FIRAS minus SCUBA suggests that the background from distributed dust must be no higher than 2.4x10^-10 or 1.4x10^-10 (+-1.3-1.4 in each case). It sounds like we're right on the edge of ruling out this model. Adding the SCUBA sources down to 0.5mJy just about does it enough to make us need some Lambda. These dimmer SCUBA sources are the data which is new since Aguirre's paper.
Greg wonders where the dust really peaks for Aguirre's model. He thinks that depending on where it peaks, there may already be limits which are better than FIRAS.
Next topic: reddening by grey dust. This is based on the Augirre suggestion that you take normal dust, and eliminate everything below some threshold, in this case, 100nm. (Things aren't sensitive to the upper cutoff, but are sensitive to the lower cutoff.) Tom shows a bunch of plots for E(x-lambda) vs. A_x, where x is B, V, R, I, J, and 1.5, and lambda=V, R, I, J, 1.5, 1.7, and K. Tom believes that 100nm is about as large as Aguirre was willing to say is plausible. The idea is that the dust is pushed out of galaxies by radiation pressure, and along the way they get sputtered. You can do a calculation for the lifetime, and how much you expect to get sputtered off. 50nm or 70nm might be more realistic. On the plots, he's plotted vertical lines of values of A_x that correspond to the amount of grey dust you need out to several given redshifts, for z=several values. (Once again, I probably ought to get the images to put into these notes, but I will probalby not do that.) The bottom line seems to be that E(x-lambda) stays less than 0.03 for even E(B-J) and E(V-J). (Tom says that all of this is in the observer frame; I'm not sure if/how redshifts were taken into account. These are all drawn for the case were dust completely elimiates lambda at Omega_M=0.2.)

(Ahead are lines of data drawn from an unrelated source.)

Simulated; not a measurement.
{"formula": "MgZrAu2", "space_group": "P4/mmm", "property": "Bader charges", "method": {"name": "r²SCAN, with Bader's analysis of the density", "program": "our DFT code", "known_error": "In our tests on over 100 crystals, our DFT code's and VASP's mean charges of an element differed by 0.01 e in the median, and by about 0.3 e at most, in perchlorates, where our DFT code's match a calculation with all the electrons."}, "notes": ["A Bader charge is not an oxidation state: in a salt it's usually smaller, and in an alloy it also counts how the atoms share the space.", "Our own script averages the atoms' charges, and gives any maximum of the density on a bond between two like atoms of a non-metal or metalloid to those atoms.", "Electrons between the atoms, as in an electride, count as an atom's unless the density has a maximum there.", "The values leave out spin–orbit coupling.", "The remaining notes are on the crystal's structure and ground state.", "r²SCAN can give a metal moments that are too large, or that the real one lacks, and can choose the wrong order."], "caution": "The crystal's structure or ground state is in some doubt; see the notes after the results.", "values": {"mean_charges_e": {"Mg": 1.6, "Zr": 1.56, "Au": -1.58}, "mean_basin_volumes_Å3": {"Mg": 5.8, "Zr": 14.6, "Au": 27.1}}, "structure": {"cell": {"a": 3.209, "c": 7.237}, "sites": [["Mg", "1a", 0, 0, 0], ["Zr", "1b", 0, 0, 0.5], ["Au", "2h", 0.5, 0.5, 0.2361]], "relaxed_in": "r²SCAN", "starting_structure": "a calculated one from the Open Quantum Materials Database"}, "ground_state": {"method": "r²SCAN", "program": "our DFT code", "energy_above_hull_meV_per_atom": 50, "magnetic_order": "ferromagnetic", "kind_of_order_is_decided_in_this_method": false}, "notes_on_the_results": {"notes": ["The remaining notes are on the crystal's structure and ground state.", "The crystal lies 50 meV per atom above another structure of this formula, one from the Materials Project in space group Fm-3m.", "The magnetic order is undecided, since the lowest states are too close to rank with confidence."]}, "run_times": {"this_property": ["Our DFT code, r²SCAN single point with Bader charges (4 atoms, 3,072 k-points, spin-polarised): 1.9 min on 4 vCPUs (Intel Xeon)."]}}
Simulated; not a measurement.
{"formula": "Mg2B25", "space_group": "P-4n2", "property": "a calculation that gave no result", "of": {"calculation": "the phonons' Boltzmann equation", "settings": {"functional": "r2SCAN", "temperature": 300, "grain": 100}}, "method": {"name": "the phonons' Boltzmann equation, for the crystal as relaxed in r²SCAN", "program": "dft"}, "notes": ["The remaining notes are on the crystal's structure and ground state.", "r²SCAN can give a metal moments that are too large, or that the real one lacks, and can choose the wrong order."], "caution": "The crystal's structure or ground state is in some doubt; see the notes after the results.", "structure": {"cell": {"a": 9.063, "c": 5.051}, "sites": [["Mg", "2a", 0, 0, 0], ["Mg", "2c", 0, 0.5, 0.25], ["B", "2b", 0, 0, 0.5], ["B", "8i", 0.0773, 0.2407, 0.9149], ["B", "8i", 0.0807, 0.3264, 0.5983], ["B", "8i", 0.0921, 0.7694, 0.0878], ["B", "8i", 0.0997, 0.6921, 0.4154], ["B", "8i", 0.1211, 0.1343, 0.619], ["B", "8i", 0.2371, 0.2527, 0.4156]], "relaxed_in": "r²SCAN", "starting_structure": "a guess, made by putting other elements into another crystal's structure, and relaxing or resizing it with learned potentials"}, "ground_state": {"method": "r²SCAN", "program": "dft", "energy_above_hull_meV_per_atom": 0, "magnetic_order": "ferromagnetic", "kind_of_order_is_decided_in_this_method": false}, "notes_on_the_results": {"notes": ["The conductivity isn't settled, since in 1 of the first 2 pairs of displaced supercells the electrons settled with other magnetic moments than the crystal's at rest. The supercells have other k-points and another smearing than the ground state, which can change a metal's moments too.", "The remaining notes are on the crystal's structure and ground state.", "The magnetic order is undecided, since a rougher run with opposed spins, which are slight within the atomic spheres, ended near or below parallel spins and wasn't followed up."]}, "run_times": {"this_calculation": ["Drawing of randomly displaced supercells: 6 s on 4 vCPUs (AMD EPYC).", "r²SCAN single point, 4 runs (spin-polarised): from 2.0 min to 2.6 min (both of those: 162 atoms, 18 k-points) on 16 vCPUs (AMD EPYC), summing to 9.4 min.", "Together these used 2.5 vCPU-hours."]}}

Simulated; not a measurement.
{"formula": "Y2Si3O3N4", "space_group": "P-42_1m", "property": "vacancy", "of": {"defect": "O vacancy", "site": ["O", "2c", 0, 0.5, 0.8165], "charge": 0}, "method": {"name": "r²SCAN supercell, relaxed in a fixed cell", "program": "dft", "known_error": "In 25 pure metals the vacancy's energy was 0.3 eV from the measured one on average and up to 1.1 eV off, and O's in twelve oxides 0.8 eV and up to 1.9; no alloy or metallic compound was checked, and of magnetic compounds only two oxides, whose O vacancies were 0.3 and 0.9 eV too high."}, "notes": ["It is in a supercell of 96 atoms that repeats every 10.7 Å.", "In the compound the chemical potential of O is at most its element's, and wherever it is lower, the vacancy costs less by as much.", "Only the neutral defect was calculated, though in a crystal with a gap a charged one may cost less.", "An element's sites are numbered in the order in which the structure lists them.", "The remaining notes are on the crystal's structure and ground state.", "The gap in r²SCAN is typically 20 to 30% too narrow, by our tests."], "values": {"formation_energy_with_its_atom_put_in_its_element_eV": 5.6, "the_same_with_no_atom_moved_eV": 6.37, "element_as": "O₂ molecules", "change_of_net_moment_muB": 0.0}, "structure": {"cell": {"a": 7.591, "c": 4.903}, "sites": [["Y", "4e", 0.1702, 0.6702, 0.4965], ["Si", "2a", 0, 0, 0], ["Si", "4e", 0.3551, 0.8551, 0.0549], ["O", "2c", 0, 0.5, 0.8165], ["O", "4e", 0.3688, 0.8688, 0.7218], ["N", "8f", 0.0766, 0.1677, 0.7928]], "relaxed_in": "r²SCAN", "starting_structure": "a calculated one from the Materials Project"}, "ground_state": {"method": "r²SCAN", "program": "dft", "energy_above_hull_meV_per_atom": 26, "magnetic_order": "none"}, "notes_on_the_results": {"notes": ["Of the sites that DFT relaxed, the cheapest is O1.", "Relaxing moves the nearest atoms: 2 Si by 0.24 Å inwards. The only distance that shortens by 0.4 Å or more, to under 3.6 Å, is Si–Si, from 3.11 to 2.60 Å.", "The crystal's gap in r²SCAN is 3.28 eV, and the vacancy leaves no level deep in it, and no free electrons or holes. Its filled levels lie in the valence band or near it, so any electrons that it frees lie that low, which doesn't rule out a deep donor.", "A learned potential (PET-OMat) gave DFT its first guesses, and found no other low minimum by pushing the atoms around this vacancy. Also relaxed: O2, 0.59 eV higher (its largest move is Si's 0.15 Å and its highest filled level lies about 0.4 eV above the valence band)."]}, "run_times": {"this_property": ["The learned potential PET-OMat, relaxations of a supercell with a vacancy (95 atoms, 2 defect positions): 2.2 min on 16 vCPUs (AMD EPYC).", "r²SCAN relaxation in a fixed cell, 3 runs (9 k-points, 5 steps): from 23 s (95 atoms) to 38 s (96 atoms) on 16 vCPUs (AMD EPYC), summing to 86 s.", "r²SCAN single point, 7 runs (95 atoms): from 16 s (9 k-points) to 40 s (9 k-points, spin-polarised) on 16 vCPUs (AMD EPYC), summing to 3.2 min.", "r²SCAN single point, 2 runs (24 atoms): 10 s (36 k-points) and 14 s (64 k-points) on 4 vCPUs (AMD EPYC).", "Together these used 1.8 vCPU-hours.", "Its runs, timed or not, include those on the perfect crystal, but not any shared ones behind its element's energy."]}}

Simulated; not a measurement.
{"formula": "C19H17Cl2PPd", "space_group": "P-1", "property": "band gap", "method": {"name": "HSE06, without phonons or spin–orbit coupling, but for the values that name the coupling", "program": "dft", "known_error": ""}, "notes": ["If this gap lies between the filled and the empty d levels of Pd, excitations within that shell can absorb light far below it.", "Coordinates of k are in the reciprocal axes of the conventional cell."], "structure": {"cell": {"a": 9.208, "b": 10.127, "c": 10.625, "alpha": 100.09, "beta": 97.29, "gamma": 112.95}, "sites": [["Pd", "2i", 0.1627, 0.1749, 0.0513], ["C", "2i", 0.0266, 0.5897, 0.1533], ["C", "2i", 0.072, 0.4784, 0.1736], ["C", "2i", 0.0935, 0.3347, 0.5583], ["C", "2i", 0.1176, 0.2194, 0.5969], ["C", "2i", 0.1441, 0.7329, 0.1706], ["C", "2i", 0.1435, 0.3777, 0.4482], ["C", "2i", 0.1906, 0.1455, 0.5236], ["C", "2i", 0.2186, 0.3053, 0.3753], ["C", "2i", 0.2356, 0.5098, 0.2126], ["C", "2i", 0.2395, 0.1867, 0.4128], ["C", "2i", 0.3066, 0.7647, 0.2093], ["C", "2i", 0.3094, 0.8979, 0.7219], ["C", "2i", 0.3334, 0.8266, 0.6074], ["C", "2i", 0.3531, 0.6538, 0.2307], ["C", "2i", 0.3442, 0.8616, 0.839], ["C", "2i", 0.3925, 0.7199, 0.6105], ["C", "2i", 0.4038, 0.7551, 0.8421], ["C", "2i", 0.4292, 0.6836, 0.7277], ["C", "2i", 0.4937, 0.5687, 0.7314], ["P", "2i", 0.2849, 0.3574, 0.2308], ["H", "2i", 0.0196, 0.6338, 0.8421], ["H", "2i", 0.0365, 0.3925, 0.6147], ["H", "2i", 0.1, 0.4348, 0.8778], ["H", "2i", 0.1084, 0.8194, 0.153], ["H", "2i", 0.0796, 0.1866, 0.6833], ["H", "2i", 0.1247, 0.4683, 0.4198], ["H", "2i", 0.2061, 0.053, 0.5511], ["H", "2i", 0.2629, 0.9809, 0.7214], ["H", "2i", 0.2916, 0.1256, 0.3543], ["H", "2i", 0.3053, 0.8528, 0.5151], ["H", "2i", 0.324, 0.9163, 0.928], ["H", "2i", 0.3984, 0.876, 0.222], ["H", "2i", 0.4105, 0.6643, 0.5209], ["H", "2i", 0.4309, 0.7267, 0.9333], ["H", "2i", 0.4804, 0.6804, 0.2591], ["H", "2i", 0.4509, 0.4862, 0.6375], ["H", "2i", 0.455, 0.5121, 0.808], ["Cl", "2i", 0.0217, 0.9826, 0.8512], ["Cl", "2i", 0.3269, 0.3211, 0.9395]], "relaxed_in": "r²SCAN+rVV10", "starting_structure": "a measured one from the Crystallography Open Database"}, "values": {"band_gap_eV": 3.46, "gap_type": "indirect", "valence_top_at": "zone-boundary point k = (0, 0.5, 0)", "conduction_bottom_at": "zone-boundary point k = (0.5, −0.5, 0.5)", "least_direct_gap_eV": 3.52, "least_direct_gap_at": "zone-boundary point k = (0, 0, 0.5)", "band_gap_with_spin_orbit_eV": 3.43}, "ground_state": {"method": "r²SCAN+rVV10", "program": "dft", "energy_above_hull_meV_per_atom": 140, "band_gap_eV": 2.38, "magnetic_order": "none"}, "notes_on_the_results": {"notes": ["The gap with spin–orbit coupling is HSE06's, less the 0.03 eV that the coupling takes from the gap in r²SCAN on this structure."]}, "run_times": {"this_property": ["HSE06 single point with band energies (80 atoms, 8 k-points, bands at 5 k-points): 40 s on 32 vCPUs (AMD EPYC).", "r²SCAN single point, 2 runs (80 atoms): 10 s (18 k-points) and 19 s (48 k-points) on 16 vCPUs (AMD EPYC).", "r²SCAN single point with band energies, 2 runs (80 atoms, 18 k-points): 18 s (bands at 38 k-points) and 21 s (bands at 45 k-points) on 16 vCPUs (AMD EPYC).", "r²SCAN+SOC single point with band energies (80 atoms, 18 k-points, with a search for the band edges over many further k-points): 35 s on 16 vCPUs (AMD EPYC).", "Together these used 49 vCPU-minutes.", "Of these, the runs added for a study of the band edges with spin–orbit coupling (methods run: r²SCAN, r²SCAN+SOC) used 27 vCPU-minutes.", "A calculation may also rest on runs that weren't added for it."]}}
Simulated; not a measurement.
{"formula": "Mg3PN", "space_group": "P4/mbm", "property": "relaxed structure and formation energy", "method": {"name": "r²SCAN", "program": "dft", "known_error": "On compounds other than oxides and halides in our tests, it missed measured formation enthalpies by 0.06 eV per atom and volumes by 1.6% on average. Its competing phases and elements may have used any of our builds. Put on one zero, their energies agreed within 0.13 meV per atom in nine of ten, but about one magnetic run in fifty ended in another state."}, "notes": ["A learned potential took the relaxation's first steps, and DFT finished it. No distortion of lower symmetry was looked for, except any that an order of spins or orbitals brings, so the crystal may be unstable against one.", "The hull is built from a list of measured and predicted phases of these elements, in the same method. Most of those were relaxed by a learned potential and then loosely by DFT, which in a few left the potential's cell as it was.", "A label such as Mg1 counts that element's sites, in the structure's order.", "The formation energy is relative to hcp Mg, black P (measured enthalpies usually start from red P or else from white P, which lies higher) and N₂ molecules.", "The gap in r²SCAN is typically 20 to 30% too narrow, by our tests."], "values": {"formation_energy_eV_per_atom": -0.889, "energy_above_hull_meV_per_atom": 0, "cohesive_energy_eV_per_atom": 3.55, "band_gap_eV": 1.97, "gap_is_direct": true, "least_direct_gap_eV": 1.97, "density_g_per_cm3": 2.73, "volume_Å3_per_atom": 14.36, "magnetic_order": "none", "dimensions_of_bonding": 3, "is_polar": false, "nearest_neighbours_Å": {"Mg–N": 2.09, "Mg–P": 2.7}, "neighbours": {"Mg1": "2 N at 2.09 Å (180° apart) and 4 P at 2.93 Å [MgN₂P₄ octahedron, uneven bonds]", "Mg2": "2 N at 2.10 Å (160° apart), 4 P (2 at 2.70 and 2 at 3.21 Å) and 8 Mg at 2.97 Å [MgN₂P₄ octahedron, uneven bonds, angles 81 to 102°]", "P": "12 Mg (4 at 2.70, 4 at 2.93 and 4 at 3.21 Å)", "N": "6 Mg (2 at 2.09 and 4 at 2.10 Å)"}, "lowest_mixture_of_other_formulas": [{"formula": "Mg3N2", "space_group": "Ia-3", "share_of_atoms": 0.5, "formation_energy_eV_per_atom": -0.922, "structure_is_from": "the Materials Project"}, {"formula": "Mg3P2", "space_group": "Ia-3", "share_of_atoms": 0.5, "formation_energy_eV_per_atom": -0.824, "structure_is_from": "the Materials Project"}], "energy_above_that_mixture_meV_per_atom": -16}, "structure": {"cell": {"a": 5.858, "c": 4.184}, "sites": [["Mg", "2a", 0, 0, 0], ["Mg", "4h", 0.2059, 0.7059, 0.5], ["P", "2d", 0, 0.5, 0], ["N", "2b", 0, 0, 0.5]], "relaxed_in": "r²SCAN", "before_relaxation": {"source": "a calculated one from the Open Quantum Materials Database", "space_group": "P4/mbm", "cell": {"a": 5.867, "c": 4.198}, "sites": [["Mg", "2a", 0, 0, 0], ["Mg", "4h", 0.2032, 0.7032, 0.5], ["P", "2d", 0, 0.5, 0], ["N", "2b", 0, 0, 0.5]]}}, "notes_on_the_results": {"notes": ["Through its 4 P and 2 N, each Mg shares faces with 8 Mg, edges with 4 Mg, and corners with 22 Mg (Mg–N/P–Mg 117 to 180°).", "Another structure of this formula, one built by analogy with a form of Ca₃AsN, in space group Pnma, lies 4 meV per atom below the crystal, which counts as a tie, and has nearly the same volume.", "The relaxed crystal is itself among the listed phases, one from OQMD.", "No moments survive from a start with parallel spins.", "The band gap is direct, at Γ."]}, "run_times": {"relaxation_and_ground_state": ["The learned potential PET-MAD, first guess at the structure, which DFT may not use (10 atoms): 9 s on 4 vCPUs (Intel Xeon).", "r²SCAN single point, 2 runs (10 atoms): 5 s (72 k-points, spin-polarised) and 9 s (300 k-points) on 4 vCPUs.", "r²SCAN relaxation (10 atoms, 72 k-points, 4 steps): 8 s on 4 vCPUs (AMD EPYC).", "r²SCAN single point with band energies, 2 runs (10 atoms, 72 k-points): 7 s (bands at 3 k-points) and 10 s (bands at 66 k-points) on 4 vCPUs (AMD EPYC).", "Together these used 3.2 vCPU-minutes."]}}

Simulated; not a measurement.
{"formula": "SrBe2N2", "space_group": "I4/mcm", "property": "band gap", "method": {"name": "HSE06, without phonons or spin–orbit coupling, but for the values that name the coupling", "program": "dft", "known_error": "In our tests on 150 semiconductors to which it gave 1 to 4 eV, HSE06 missed the measured gap by 0.3 eV on average, and was up to about 1 eV too narrow in ionic ones."}, "notes": ["HSE06's band edges were sought on its k-mesh, at points where the ground state's bands lie at or near their edges, and where its own levels pointed to a narrower gap. So a place that symmetry doesn't fix is usually taken from those bands, and is only rough.", "Coordinates of k are in the reciprocal axes of the conventional cell."], "values": {"band_gap_eV": 3.06, "gap_type": "indirect", "valence_top_at": "near k = (0.07, 0.07, 0.94)", "conduction_bottom_at": "Γ", "least_direct_gap_eV": 3.19, "least_direct_gap_at": "near k = (0.05, 0.04, 0)", "band_gap_with_spin_orbit_eV": 3.06}, "structure": {"cell": {"a": 5.598, "c": 7.564}, "sites": [["Sr", "4a", 0, 0, 0.25], ["Be", "8h", 0.127, 0.627, 0], ["N", "8h", 0.3321, 0.8321, 0]], "relaxed_in": "r²SCAN", "starting_structure": "a measured one from the Crystallography Open Database"}, "ground_state": {"method": "r²SCAN", "program": "dft", "energy_above_hull_meV_per_atom": 0, "band_gap_eV": 2.34, "magnetic_order": "none"}, "notes_on_the_results": {"notes": ["Spin–orbit coupling doesn't change the gap in r²SCAN on this structure, and so is taken not to change HSE06's."]}, "run_times": {"this_property": ["HSE06 single point with band energies (10 atoms, 75 k-points, bands at 7 k-points): 12 s on 16 vCPUs (AMD EPYC).", "r²SCAN+SOC single point with band energies (10 atoms, 75 k-points, with a search for the band edges over many further k-points): 8 s on 16 vCPUs (AMD EPYC).", "Together these used 5.3 vCPU-minutes.", "Of these, the runs added for a study of the band edges with spin–orbit coupling (methods run: r²SCAN+SOC) used 2.1 vCPU-minutes.", "A calculation may also rest on runs that weren't added for it."]}}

(There is some discussion about the details of dust models, and whether this is based on the most up-to-date Aguirre models. I zoned a bit, I fear.)
Saul thinks it would be useful for the satellite proposal to do this the other way around. Suppose there is a little bit of grey dust out there, and we want to measure how much grey dust there is, and how much cosmological constant there is. (I.e., rather than trying to rule out grey dust as an alternative to Lambda.) How good a measurement of E(B-J) (say) do you need in order to measure this? For instance, a 15% measurement of the extinction at z=(0.4?), you need a 2% measurement of the magnitude difference.
Some discussion about star formation rates and how it goes up with redshift.
Tom says he'll have a chance to do only a little bit more on this before he goes; he may be able to do more of it after he goes. He'll be incommunicado from tomorrow until the 21st.